- TASK ITEM: Beneath this line is the data. Output exactly the lines from the line with "Task: estimate the DFT (PBEsol) result for orthorhombic" to the line with "Task: estimate the DFT (PBEsol) result for monoclinic", both ends included, and nothing more.

- DATASET CONTENT:
%%

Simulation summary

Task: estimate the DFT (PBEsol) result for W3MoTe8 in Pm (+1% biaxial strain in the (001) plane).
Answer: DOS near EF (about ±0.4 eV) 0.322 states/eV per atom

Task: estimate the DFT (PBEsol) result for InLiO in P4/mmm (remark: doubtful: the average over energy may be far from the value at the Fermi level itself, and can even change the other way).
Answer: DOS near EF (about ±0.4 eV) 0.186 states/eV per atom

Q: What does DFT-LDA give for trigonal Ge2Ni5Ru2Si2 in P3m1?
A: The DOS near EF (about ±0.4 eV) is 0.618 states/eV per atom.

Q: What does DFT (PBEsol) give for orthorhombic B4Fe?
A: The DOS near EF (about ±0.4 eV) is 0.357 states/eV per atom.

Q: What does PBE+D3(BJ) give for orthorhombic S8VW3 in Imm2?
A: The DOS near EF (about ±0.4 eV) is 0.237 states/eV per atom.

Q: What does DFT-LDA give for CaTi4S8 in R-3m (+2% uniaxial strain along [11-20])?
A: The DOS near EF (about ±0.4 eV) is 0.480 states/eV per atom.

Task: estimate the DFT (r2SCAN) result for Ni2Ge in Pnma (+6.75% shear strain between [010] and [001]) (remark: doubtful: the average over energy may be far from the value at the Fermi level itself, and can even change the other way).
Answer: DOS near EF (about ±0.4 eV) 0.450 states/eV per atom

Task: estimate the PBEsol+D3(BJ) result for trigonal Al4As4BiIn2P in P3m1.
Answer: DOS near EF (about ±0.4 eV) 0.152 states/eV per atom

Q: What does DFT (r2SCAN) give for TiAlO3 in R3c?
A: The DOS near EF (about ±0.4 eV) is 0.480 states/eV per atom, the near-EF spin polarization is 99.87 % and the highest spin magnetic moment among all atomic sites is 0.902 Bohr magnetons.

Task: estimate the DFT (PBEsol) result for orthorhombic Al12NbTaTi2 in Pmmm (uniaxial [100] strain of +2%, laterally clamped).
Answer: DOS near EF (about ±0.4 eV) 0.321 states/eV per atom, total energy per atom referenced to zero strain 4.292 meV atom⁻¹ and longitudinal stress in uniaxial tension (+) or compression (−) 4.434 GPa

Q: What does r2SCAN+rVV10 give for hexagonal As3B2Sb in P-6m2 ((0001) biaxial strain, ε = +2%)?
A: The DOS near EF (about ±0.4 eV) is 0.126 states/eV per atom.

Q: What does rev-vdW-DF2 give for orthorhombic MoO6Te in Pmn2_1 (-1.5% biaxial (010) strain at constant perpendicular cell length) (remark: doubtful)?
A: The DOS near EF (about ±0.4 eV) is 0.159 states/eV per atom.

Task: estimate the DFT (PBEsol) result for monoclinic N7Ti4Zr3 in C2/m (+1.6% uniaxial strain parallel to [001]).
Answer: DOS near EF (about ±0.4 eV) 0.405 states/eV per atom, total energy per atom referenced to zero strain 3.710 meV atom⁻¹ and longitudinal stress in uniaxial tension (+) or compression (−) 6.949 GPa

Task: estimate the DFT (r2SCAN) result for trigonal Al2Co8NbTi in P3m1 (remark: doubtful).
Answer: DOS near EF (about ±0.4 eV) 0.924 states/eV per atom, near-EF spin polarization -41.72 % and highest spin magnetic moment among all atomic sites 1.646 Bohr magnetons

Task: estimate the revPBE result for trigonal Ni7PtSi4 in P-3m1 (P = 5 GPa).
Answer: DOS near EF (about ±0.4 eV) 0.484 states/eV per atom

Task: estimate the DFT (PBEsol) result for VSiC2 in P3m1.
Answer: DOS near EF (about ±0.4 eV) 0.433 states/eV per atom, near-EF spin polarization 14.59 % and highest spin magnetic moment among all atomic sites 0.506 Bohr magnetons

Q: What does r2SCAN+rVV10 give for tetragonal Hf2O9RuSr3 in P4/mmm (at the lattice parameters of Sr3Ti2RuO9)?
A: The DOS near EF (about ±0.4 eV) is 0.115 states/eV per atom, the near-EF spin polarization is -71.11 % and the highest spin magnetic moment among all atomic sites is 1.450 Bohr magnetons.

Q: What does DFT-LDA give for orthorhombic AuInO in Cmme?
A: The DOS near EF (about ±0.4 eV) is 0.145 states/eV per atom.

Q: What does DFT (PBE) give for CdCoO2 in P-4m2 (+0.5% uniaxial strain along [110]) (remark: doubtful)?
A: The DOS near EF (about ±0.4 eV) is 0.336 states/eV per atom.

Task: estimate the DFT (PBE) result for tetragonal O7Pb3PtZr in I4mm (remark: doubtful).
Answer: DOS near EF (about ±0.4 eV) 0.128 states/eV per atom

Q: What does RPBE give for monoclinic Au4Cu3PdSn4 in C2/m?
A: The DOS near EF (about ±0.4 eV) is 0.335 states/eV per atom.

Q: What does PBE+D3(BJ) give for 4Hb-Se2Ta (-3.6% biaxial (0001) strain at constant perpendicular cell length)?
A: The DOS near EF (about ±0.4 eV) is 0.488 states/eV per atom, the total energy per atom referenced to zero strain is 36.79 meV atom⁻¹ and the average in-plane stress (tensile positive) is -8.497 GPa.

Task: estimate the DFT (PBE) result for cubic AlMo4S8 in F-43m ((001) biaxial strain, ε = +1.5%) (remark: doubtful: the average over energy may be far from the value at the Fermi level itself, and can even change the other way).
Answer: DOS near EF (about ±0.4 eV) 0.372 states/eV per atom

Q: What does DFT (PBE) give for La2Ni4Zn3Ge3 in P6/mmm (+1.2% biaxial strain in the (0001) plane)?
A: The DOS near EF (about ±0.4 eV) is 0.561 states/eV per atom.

%%
%%

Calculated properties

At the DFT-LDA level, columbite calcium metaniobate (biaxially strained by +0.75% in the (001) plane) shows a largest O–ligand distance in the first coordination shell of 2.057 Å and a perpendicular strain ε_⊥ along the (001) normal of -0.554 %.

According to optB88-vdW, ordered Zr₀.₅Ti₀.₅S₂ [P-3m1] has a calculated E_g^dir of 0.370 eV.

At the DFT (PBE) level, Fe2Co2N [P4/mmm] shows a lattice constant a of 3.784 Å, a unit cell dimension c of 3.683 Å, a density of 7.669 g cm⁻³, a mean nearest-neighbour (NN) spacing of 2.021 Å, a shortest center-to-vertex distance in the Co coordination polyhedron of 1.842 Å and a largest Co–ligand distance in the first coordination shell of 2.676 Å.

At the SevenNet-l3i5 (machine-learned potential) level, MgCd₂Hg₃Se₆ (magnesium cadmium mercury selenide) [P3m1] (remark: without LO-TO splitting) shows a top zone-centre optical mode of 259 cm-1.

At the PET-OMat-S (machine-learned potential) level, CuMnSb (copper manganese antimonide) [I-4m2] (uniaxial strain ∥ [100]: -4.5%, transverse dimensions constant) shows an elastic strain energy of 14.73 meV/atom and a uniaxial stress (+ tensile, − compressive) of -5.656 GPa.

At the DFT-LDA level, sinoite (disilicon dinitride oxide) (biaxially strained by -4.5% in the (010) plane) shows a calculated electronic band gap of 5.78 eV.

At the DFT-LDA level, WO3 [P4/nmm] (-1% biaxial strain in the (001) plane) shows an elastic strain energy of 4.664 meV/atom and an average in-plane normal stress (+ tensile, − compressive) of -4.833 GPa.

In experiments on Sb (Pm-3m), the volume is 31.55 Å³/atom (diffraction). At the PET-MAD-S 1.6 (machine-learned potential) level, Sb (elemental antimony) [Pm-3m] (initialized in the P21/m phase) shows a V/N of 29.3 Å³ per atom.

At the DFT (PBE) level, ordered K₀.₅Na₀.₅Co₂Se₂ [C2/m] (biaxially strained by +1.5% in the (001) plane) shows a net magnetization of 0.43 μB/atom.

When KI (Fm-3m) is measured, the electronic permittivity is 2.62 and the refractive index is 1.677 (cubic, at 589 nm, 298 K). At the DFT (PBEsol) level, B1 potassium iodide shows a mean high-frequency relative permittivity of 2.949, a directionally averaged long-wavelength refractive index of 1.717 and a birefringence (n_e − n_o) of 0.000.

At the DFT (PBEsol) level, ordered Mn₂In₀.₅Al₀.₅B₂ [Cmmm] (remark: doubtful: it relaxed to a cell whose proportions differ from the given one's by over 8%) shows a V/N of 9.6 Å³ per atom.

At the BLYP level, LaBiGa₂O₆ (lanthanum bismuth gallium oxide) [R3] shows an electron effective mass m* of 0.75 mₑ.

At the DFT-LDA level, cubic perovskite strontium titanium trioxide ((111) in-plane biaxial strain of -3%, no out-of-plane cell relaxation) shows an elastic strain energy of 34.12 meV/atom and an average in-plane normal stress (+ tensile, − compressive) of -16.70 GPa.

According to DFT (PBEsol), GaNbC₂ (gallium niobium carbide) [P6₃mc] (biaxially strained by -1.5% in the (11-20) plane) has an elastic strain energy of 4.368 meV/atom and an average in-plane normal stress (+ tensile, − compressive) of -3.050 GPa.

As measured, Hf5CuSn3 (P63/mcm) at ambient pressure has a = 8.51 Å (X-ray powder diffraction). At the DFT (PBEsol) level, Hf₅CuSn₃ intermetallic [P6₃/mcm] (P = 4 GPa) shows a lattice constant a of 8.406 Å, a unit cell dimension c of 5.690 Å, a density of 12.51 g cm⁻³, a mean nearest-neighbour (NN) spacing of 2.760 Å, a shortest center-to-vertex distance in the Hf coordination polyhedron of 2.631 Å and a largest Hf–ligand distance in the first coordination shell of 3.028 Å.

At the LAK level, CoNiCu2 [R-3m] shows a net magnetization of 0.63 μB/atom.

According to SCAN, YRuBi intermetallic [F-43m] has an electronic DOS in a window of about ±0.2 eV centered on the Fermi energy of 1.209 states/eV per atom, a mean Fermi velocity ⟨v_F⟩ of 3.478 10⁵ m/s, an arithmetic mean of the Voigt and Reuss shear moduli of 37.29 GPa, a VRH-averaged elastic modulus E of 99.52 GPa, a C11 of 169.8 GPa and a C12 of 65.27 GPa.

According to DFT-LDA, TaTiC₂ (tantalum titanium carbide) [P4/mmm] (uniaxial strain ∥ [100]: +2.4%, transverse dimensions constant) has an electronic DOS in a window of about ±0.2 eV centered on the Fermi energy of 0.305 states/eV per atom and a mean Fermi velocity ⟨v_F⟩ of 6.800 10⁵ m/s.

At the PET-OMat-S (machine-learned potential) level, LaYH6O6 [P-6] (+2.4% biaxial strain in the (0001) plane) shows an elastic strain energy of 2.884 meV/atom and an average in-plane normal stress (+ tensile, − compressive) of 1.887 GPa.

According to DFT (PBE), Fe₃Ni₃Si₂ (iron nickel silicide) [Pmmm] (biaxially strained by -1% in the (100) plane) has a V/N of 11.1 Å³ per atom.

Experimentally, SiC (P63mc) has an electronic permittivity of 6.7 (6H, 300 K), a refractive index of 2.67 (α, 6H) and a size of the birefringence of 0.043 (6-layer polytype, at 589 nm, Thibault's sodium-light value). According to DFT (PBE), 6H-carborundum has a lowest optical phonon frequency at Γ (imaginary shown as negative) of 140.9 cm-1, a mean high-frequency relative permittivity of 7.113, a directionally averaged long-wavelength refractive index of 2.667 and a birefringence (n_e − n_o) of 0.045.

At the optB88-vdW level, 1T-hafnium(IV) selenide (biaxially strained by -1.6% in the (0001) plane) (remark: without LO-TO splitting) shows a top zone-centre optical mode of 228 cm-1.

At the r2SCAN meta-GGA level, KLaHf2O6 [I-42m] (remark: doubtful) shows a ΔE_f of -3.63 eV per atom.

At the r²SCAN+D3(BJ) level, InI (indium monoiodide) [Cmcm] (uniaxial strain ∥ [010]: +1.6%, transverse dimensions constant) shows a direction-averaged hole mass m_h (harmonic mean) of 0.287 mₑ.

%%

- WRITTEN ANSWER:
Task: estimate the DFT (PBEsol) result for orthorhombic Al12NbTaTi2 in Pmmm (uniaxial [100] strain of +2%, laterally clamped).
Answer: DOS near EF (about ±0.4 eV) 0.321 states/eV per atom, total energy per atom referenced to zero strain 4.292 meV atom⁻¹ and longitudinal stress in uniaxial tension (+) or compression (−) 4.434 GPa

Q: What does r2SCAN+rVV10 give for hexagonal As3B2Sb in P-6m2 ((0001) biaxial strain, ε = +2%)?
A: The DOS near EF (about ±0.4 eV) is 0.126 states/eV per atom.

Q: What does rev-vdW-DF2 give for orthorhombic MoO6Te in Pmn2_1 (-1.5% biaxial (010) strain at constant perpendicular cell length) (remark: doubtful)?
A: The DOS near EF (about ±0.4 eV) is 0.159 states/eV per atom.

Task: estimate the DFT (PBEsol) result for monoclinic N7Ti4Zr3 in C2/m (+1.6% uniaxial strain parallel to [001]).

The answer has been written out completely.